Activity |
Using the passage on office dares, please answer these short questions.
(a) How long must the zipper be left open in the one-point dare about it?
(b) Which three-point dare involves an intercom, and what must the player not do with their voice?
(c) In the five-point dares, what name is used for everyone the player speaks to, and for how long?

Supplied passage |
※ ※ ※

Feeling bored in the office?

Looking for something new and exciting to do? Why not initiate an office dare system - however to do it properly only you are allowed to know the dare. Sound confusing? Well read on...

ONE-POINT OFFICE DARES

1) Run one lap around the office at top speed.
2) Groan out loud in the toilet cubicle (at least one other 'non-player' must be in the toilet at the time).
3) Ignore the first five people who say 'good morning' to you.
4) Phone someone in the office you barely know, leave your name and say, "Just called to say I can't talk right now. Bye."
5) To signal the end of a conversation, clamp your hands over your ears and grimace.
6) When someone hands you a piece of paper, finger it, and whisper huskily, "Mmmmmmm, that feels soooooo good!"
7) Leave your zipper open for one hour. If anyone points it out, say, "Sorry, I really prefer it this way".
8) Walk sideways to the photocopier.
9) While riding a lift, gasp dramatically every time the doors open.

THREE-POINTS DARES
1) Say to your bosses boss (or the highest person you have access to), "I like your style" and shoot him with double-barreled fingers.
2) Babble incoherently at a fellow employee then ask, "Did you get all that, I don't want to have to repeat it".
3) Page yourself over the intercom (do not disguise your voice).
4) Kneel in front of the water cooler and drink directly from the nozzle (there must be a 'non-player' within sight).
5) Shout random numbers while someone is counting.

FIVE POINT DARES
1) At the end of a meeting, suggest that, for once, it would be nice to conclude with the singing of the national anthem (extra points if you actually launch into it yourself).
2) Walk into a very busy person's office and while they watch you with growing irritation, turn the light switch on/off 10 times.
3) For an hour, refer to everyone you speak to as "Bob".

※ ※ ※

Excerpted records |
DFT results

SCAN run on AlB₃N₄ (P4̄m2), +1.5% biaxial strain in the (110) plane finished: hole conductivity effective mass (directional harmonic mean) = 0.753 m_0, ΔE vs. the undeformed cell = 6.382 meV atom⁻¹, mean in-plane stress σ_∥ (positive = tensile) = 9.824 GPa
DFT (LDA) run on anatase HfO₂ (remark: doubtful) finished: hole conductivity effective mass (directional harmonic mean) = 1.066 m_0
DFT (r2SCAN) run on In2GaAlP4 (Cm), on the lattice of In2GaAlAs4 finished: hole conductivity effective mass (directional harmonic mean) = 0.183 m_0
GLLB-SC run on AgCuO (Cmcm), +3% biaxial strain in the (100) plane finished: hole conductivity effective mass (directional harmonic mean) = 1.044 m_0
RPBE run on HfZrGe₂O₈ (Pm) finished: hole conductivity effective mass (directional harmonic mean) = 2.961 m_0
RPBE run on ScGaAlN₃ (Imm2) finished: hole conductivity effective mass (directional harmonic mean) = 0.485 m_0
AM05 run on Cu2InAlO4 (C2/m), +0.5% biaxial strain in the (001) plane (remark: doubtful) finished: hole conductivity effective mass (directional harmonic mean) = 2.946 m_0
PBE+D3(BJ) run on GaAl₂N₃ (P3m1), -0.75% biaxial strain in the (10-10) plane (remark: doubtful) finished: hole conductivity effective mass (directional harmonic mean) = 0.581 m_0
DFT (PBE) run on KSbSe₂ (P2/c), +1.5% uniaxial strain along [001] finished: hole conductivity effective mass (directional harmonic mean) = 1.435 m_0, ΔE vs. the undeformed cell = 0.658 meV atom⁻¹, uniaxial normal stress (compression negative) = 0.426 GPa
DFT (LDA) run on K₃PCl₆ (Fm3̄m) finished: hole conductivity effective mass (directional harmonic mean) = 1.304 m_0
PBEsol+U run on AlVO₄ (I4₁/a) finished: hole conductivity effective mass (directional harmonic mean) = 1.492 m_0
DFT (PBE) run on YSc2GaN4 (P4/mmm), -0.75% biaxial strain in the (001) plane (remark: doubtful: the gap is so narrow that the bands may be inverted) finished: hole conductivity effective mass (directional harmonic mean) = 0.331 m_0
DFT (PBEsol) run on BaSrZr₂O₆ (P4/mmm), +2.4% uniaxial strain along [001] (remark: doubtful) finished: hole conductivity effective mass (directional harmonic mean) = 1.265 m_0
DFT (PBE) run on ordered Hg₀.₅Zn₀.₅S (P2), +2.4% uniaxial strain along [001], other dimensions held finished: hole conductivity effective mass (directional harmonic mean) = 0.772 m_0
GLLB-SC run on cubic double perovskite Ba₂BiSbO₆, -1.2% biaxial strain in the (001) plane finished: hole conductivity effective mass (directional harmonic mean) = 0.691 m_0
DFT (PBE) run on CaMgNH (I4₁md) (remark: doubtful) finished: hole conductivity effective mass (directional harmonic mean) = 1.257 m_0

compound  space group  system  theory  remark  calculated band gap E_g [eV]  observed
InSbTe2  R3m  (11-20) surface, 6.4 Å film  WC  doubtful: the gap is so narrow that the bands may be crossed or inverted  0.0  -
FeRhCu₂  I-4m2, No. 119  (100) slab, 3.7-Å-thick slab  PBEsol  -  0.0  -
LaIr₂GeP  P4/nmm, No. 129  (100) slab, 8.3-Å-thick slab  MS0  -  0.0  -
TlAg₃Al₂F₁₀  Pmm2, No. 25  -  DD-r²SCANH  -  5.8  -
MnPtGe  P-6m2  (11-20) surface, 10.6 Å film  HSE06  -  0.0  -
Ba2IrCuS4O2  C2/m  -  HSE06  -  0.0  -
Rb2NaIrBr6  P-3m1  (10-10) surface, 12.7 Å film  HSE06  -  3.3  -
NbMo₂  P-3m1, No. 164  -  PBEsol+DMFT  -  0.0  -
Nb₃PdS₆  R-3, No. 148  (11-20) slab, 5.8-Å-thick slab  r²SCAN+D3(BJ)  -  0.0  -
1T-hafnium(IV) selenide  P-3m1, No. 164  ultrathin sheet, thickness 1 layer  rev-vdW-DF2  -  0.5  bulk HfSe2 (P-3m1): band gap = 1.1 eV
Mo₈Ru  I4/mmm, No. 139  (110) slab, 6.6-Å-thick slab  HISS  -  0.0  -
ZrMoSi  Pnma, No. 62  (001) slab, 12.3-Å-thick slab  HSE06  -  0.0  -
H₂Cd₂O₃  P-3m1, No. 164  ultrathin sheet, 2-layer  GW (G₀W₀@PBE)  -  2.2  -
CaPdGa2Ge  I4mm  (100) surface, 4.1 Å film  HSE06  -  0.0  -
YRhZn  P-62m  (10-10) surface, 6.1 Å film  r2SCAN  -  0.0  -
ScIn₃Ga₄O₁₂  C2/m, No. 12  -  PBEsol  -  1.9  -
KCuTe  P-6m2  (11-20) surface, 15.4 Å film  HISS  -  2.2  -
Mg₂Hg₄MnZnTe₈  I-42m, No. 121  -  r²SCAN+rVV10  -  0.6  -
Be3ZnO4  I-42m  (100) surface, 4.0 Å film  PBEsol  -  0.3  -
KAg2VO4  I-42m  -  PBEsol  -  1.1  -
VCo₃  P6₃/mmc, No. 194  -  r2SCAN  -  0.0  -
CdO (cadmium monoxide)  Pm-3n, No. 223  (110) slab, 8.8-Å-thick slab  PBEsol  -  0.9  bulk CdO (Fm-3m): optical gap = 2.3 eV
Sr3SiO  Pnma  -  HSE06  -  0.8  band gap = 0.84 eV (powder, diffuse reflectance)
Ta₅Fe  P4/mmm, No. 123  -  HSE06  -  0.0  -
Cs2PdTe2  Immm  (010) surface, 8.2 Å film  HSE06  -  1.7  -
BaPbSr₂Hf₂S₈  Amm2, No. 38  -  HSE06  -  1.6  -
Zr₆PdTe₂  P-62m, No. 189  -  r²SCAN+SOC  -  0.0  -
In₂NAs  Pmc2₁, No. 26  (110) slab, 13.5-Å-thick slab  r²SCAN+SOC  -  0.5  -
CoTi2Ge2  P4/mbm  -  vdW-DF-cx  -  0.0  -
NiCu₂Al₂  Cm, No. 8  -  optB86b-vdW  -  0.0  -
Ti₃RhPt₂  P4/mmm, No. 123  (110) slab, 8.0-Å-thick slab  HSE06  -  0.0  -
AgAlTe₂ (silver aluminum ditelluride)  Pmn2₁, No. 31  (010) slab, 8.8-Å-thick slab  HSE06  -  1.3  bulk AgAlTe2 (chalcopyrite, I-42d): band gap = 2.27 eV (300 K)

※ ※ ※

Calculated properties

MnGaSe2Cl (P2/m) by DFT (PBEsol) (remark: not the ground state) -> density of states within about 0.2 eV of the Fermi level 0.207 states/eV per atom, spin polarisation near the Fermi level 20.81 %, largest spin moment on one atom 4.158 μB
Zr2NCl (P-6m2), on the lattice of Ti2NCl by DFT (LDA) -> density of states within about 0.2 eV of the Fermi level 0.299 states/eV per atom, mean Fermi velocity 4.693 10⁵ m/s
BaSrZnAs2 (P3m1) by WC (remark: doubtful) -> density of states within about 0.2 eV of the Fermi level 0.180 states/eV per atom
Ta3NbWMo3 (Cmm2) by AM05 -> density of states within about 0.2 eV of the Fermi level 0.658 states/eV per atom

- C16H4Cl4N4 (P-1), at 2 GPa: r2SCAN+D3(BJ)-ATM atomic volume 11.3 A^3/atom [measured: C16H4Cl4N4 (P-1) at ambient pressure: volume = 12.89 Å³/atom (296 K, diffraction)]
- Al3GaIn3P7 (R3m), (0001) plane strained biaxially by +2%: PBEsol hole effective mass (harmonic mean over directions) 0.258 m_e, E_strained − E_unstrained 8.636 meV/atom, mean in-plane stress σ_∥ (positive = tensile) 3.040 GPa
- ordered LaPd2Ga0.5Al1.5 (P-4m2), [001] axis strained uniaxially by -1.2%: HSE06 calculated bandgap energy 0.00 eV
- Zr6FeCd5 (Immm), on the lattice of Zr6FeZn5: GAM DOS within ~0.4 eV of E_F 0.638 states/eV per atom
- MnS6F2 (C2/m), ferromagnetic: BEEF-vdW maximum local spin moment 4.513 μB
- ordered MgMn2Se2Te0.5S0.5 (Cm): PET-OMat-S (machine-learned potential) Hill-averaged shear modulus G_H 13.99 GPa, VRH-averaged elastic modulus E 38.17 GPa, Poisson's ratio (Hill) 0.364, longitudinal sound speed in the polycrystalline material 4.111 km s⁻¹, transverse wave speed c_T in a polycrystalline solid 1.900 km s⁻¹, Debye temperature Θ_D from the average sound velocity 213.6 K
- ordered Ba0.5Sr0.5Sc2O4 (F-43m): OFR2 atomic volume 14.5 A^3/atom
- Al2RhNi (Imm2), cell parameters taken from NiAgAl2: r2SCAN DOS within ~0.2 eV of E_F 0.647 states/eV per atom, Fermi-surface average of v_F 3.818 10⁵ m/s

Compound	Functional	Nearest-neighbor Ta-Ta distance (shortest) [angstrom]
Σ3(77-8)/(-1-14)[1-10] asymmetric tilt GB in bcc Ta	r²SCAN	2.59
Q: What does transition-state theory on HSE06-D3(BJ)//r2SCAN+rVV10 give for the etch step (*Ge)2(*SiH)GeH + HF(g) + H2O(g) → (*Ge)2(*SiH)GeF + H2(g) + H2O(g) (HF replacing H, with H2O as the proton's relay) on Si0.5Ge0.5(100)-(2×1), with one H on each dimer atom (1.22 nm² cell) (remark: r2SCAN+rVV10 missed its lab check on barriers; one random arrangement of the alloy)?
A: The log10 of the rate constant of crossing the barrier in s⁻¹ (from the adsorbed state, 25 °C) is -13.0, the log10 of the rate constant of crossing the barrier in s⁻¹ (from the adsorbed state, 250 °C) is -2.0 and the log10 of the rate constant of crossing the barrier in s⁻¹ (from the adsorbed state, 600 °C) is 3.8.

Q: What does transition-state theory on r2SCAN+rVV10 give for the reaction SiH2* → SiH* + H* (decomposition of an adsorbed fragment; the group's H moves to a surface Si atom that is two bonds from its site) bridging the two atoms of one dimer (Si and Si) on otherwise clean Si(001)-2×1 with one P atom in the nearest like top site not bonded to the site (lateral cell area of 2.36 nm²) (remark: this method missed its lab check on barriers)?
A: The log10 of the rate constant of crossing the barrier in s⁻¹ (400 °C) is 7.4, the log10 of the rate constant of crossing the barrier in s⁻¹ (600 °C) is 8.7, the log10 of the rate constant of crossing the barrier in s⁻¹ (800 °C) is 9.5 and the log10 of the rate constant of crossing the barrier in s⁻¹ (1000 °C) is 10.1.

※ ※ ※

Reply to the task |
(a) One hour.
(b) Paging yourself over the intercom; the player must not disguise their voice.
(c) "Bob", for an hour.